Spam

I am singularly ill-qualified to write about electronic communication but that’s not going to stop me. Unbelievably, about twenty years ago my then employer, a major US and international insurance company that had diversified into financial services, did not provide its UK employees with e mail.

I took advice from my friend and colleague, Mark Keenan, and bought a laptop. He taught me how to switch it on (not easy for a first-timer) and use it for e mail and shopping (cigars from Spain). He set me up with a Hotmail account and you can bet that all your friends who have Hotmail are early-adopters like me. Now Hotmail has changed to Outlook and is sub-optimal. It has started behaving like a dotty, elderly aunt. It has re-filed all my e mails in the wrong folders and has hidden all the emails I have sent. It positively welcomes messages from folk keen to send me implausibly large sums of money. Sometimes it sends these sort of messages from “me” to me. It has decided that a hundred messages a day is the most I can send. So now I communicate with readers who have signed up here from my gmail account which, it seems, has no restrictions.

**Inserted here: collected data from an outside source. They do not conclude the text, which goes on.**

Property summary for V₀.₃₄W₀.₆₆PO₅ [P4/n]: ML-estimated lattice constant c, 0.732 nm.

Property summary for NaRh2As2 (I4/mmm): ML-estimated Debye temperature, 242 K.

Property summary for FeBiMoO₆: ML-estimated thermal conductivity, 0.0319 W/(cm K).

Property summary for Zn0.13Cd0.87S: ML-estimated shear modulus, 20.1 GPa.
At the ML-r2SCAN level, Ca7NbSn2N9 (space group P21/m) shows an ε_s of 22.5.

At the ML-r2SCAN+U and HSE06 level, LaMn3Ga4O12 (space group Im-3, No. 204) shows an ε_s of 18.8.

At the ML-r2SCAN and r2SCAN+rVV10 level, Zn2TeS (space group P212121) shows an ε_s of 9.9.

At the ML-r2SCAN level, Y3CuSnTe7 (space group P63) shows an ε_s of 18.4.

According to ML-r2SCAN+U and HSE06, Ga2CoIrO8 (space group Cc, No. 9) has an ε_s of 24.8.

According to ML-r2SCAN+U and PBEsol+U, Ti2MnV2O8 (space group P3m1, No. 156) has an ε_s of 30.3.

According to ML-r2SCAN and r2SCAN+rVV10, Rb9Y2Zn3I6Br15 (space group C2/m, No. 12) has an ε_s of 6.37.

At the ML-r2SCAN level, Ra5B4CrO14 (space group P4/mnc, No. 128) shows an ε_s of 13.5.

At the ML-r2SCAN+rVV10, with HSE06's ε∞ level, Zn4Sn3RuP16O48 (space group P1, No. 1) shows an ε_s of 8.5.

At the ML-r2SCAN and r2SCAN+rVV10 level, CsLi3LaSi3GeS10 (space group Cc, No. 9) shows an ε_s of 9.7.

At the ML-r2SCAN and HSE06 level, YCuO2 (space group P2/c, No. 13) shows an ε_s of 10.8.

At the ML-r2SCAN+U and HSE06 level, MnPdTaO6 (space group Pc, No. 7) shows an ε_s of 26.0.

At the ML-r2SCAN level, La2ZrO5 (space group P21/c) shows an ε_s of 28.5.

According to ML-r2SCAN, Sc3AuO6 (space group P2/m, No. 10) has an ε_s of 19.2.

According to ML-r2SCAN+U and HSE06, NbPbO4 (space group P2_1/c, No. 14) has an ε_s of 53.7.

At the ML-r2SCAN level, Ra2SrTi2O7 (space group I4/mmm, No. 139) shows an ε_s of 81.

Estimates from a network trained on simulations for possibly hypothetical materials

ML-r²SCAN run on orthorhombic NiCr₂Ti₆NO₂ [Pnnm, No. 58] finished: Debye velocity = 4.99 km/s
ML-r²SCAN run on monoclinic TiBaGeO₅ [C2/c, No. 15] finished: Debye velocity = 3.50 km/s
ML-r²SCAN run on AgScSe2 [P-1] finished: Debye velocity = 2.17 km/s
ML-r²SCAN run on trigonal YDyO₂S [P3m1, No. 156] finished: Debye velocity = 3.68 km/s
ML-r²SCAN run on orthorhombic CaSi₂O₅ [Pbam, No. 55] finished: Debye velocity = 6.23 km/s
ML-r²SCAN run on tetragonal Pt₅MgSi [P4/mmm, No. 123] finished: Debye velocity = 2.59 km/s
ML-r²SCAN run on cubic Ir₃Sr₂O₉ [I23, No. 197] finished: Debye velocity = 2.75 km/s
ML-r²SCAN run on orthorhombic Nb₃CuTi₂ [Pmm2, No. 25] finished: Debye velocity = 2.49 km/s
ML-r²SCAN run on cubic Pt₂La [Fd-3m, No. 227] finished: Debye velocity = 2.32 km/s
ML-r²SCAN run on trigonal InZnPuF₆ [P312, No. 149] finished: Debye velocity = 1.57 km/s
ML-r²SCAN run on orthorhombic CuLaPO [Cmcm, No. 63] finished: Debye velocity = 3.25 km/s
ML-r²SCAN run on tetragonal Al₃Hf [I4/mmm, No. 139] finished: Debye velocity = 4.23 km/s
Sb3PbB (#221) | ML-r²SCAN, quasi-harmonic to first order | r²SCAN orientation-averaged coefficient of linear thermal expansion at room temperature 14.2 ppm/°C
GeIrS (#14) | ML-r²SCAN+rVV10 | orientation-averaged linear expansion coefficient α(300 K) 6.1 ppm/°C
BaSn4PtO10 (#4) | ML-r²SCAN, quasi-harmonic to first order | r²SCAN orientation-averaged coefficient of linear thermal expansion at room temperature 5.0 ppm/°C
TlF (P4/ncc) | ML-r²SCAN, quasi-harmonic to first order | r²SCAN orientation-averaged coefficient of linear thermal expansion at room temperature 29.2 ppm/°C
Sn3Cu3O (#160) | ML-r²SCAN | orientation-averaged linear expansion coefficient α(300 K) 17.3 ppm/°C
SrRuO4 (#14) | ML-r²SCAN, quasi-harmonic to first order | r²SCAN orientation-averaged coefficient of linear thermal expansion at room temperature 9.5 ppm/°C
calcium molybdate (#88) | ML-r²SCAN | orientation-averaged linear expansion coefficient α(300 K) 12.6 ppm/°C
Mg2TeSe (#92) | ML-r²SCAN+rVV10 | orientation-averaged linear expansion coefficient α(300 K) 5.2 ppm/°C
nickel pyrovanadate (#15) | ML-r²SCAN | orientation-averaged linear expansion coefficient α(300 K) 3.7 ppm/°C
Hf2Ni6Ge (#164) | ML-r²SCAN, quasi-harmonic to first order | r²SCAN orientation-averaged coefficient of linear thermal expansion at room temperature 11.1 ppm/°C
Zr2Al3Cr3Fe6B18 (Pmmm) | ML-r²SCAN, quasi-harmonic to first order | r²SCAN orientation-averaged coefficient of linear thermal expansion at room temperature 6.7 ppm/°C
delafossite AuAlO2 (#166) | ML-r²SCAN, quasi-harmonic to first order | r²SCAN orientation-averaged coefficient of linear thermal expansion at room temperature 7.1 ppm/°C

The spam that pours in is becoming increasingly clever. The latest is a message from Amazon confirming my purchase of a baby chair to be delivered to an address in Basingstoke later this week unless I opt to cancel the order. Of course it’s not really from Amazon and I’d be in all sorts of trouble if I replied. I think that electronic mischief, theft and fraud is a problem that can only get worse. I was told by an employee at Visa that as they introduce new safeguards to prevent fraud the miscreants have already developed ways of circum-navigating them, apparently having been given advance notice by an insider.

In the middle of December some new “languages” popped up on my Google Analytics account that tracks visitors here. It took three weeks and the help of a techie in Barcelona (thank you, Carlos) to sort the problem. One of the spam messages read “Vote for Trump!” another “Vitaly Rules Google”. Russian salad or spam?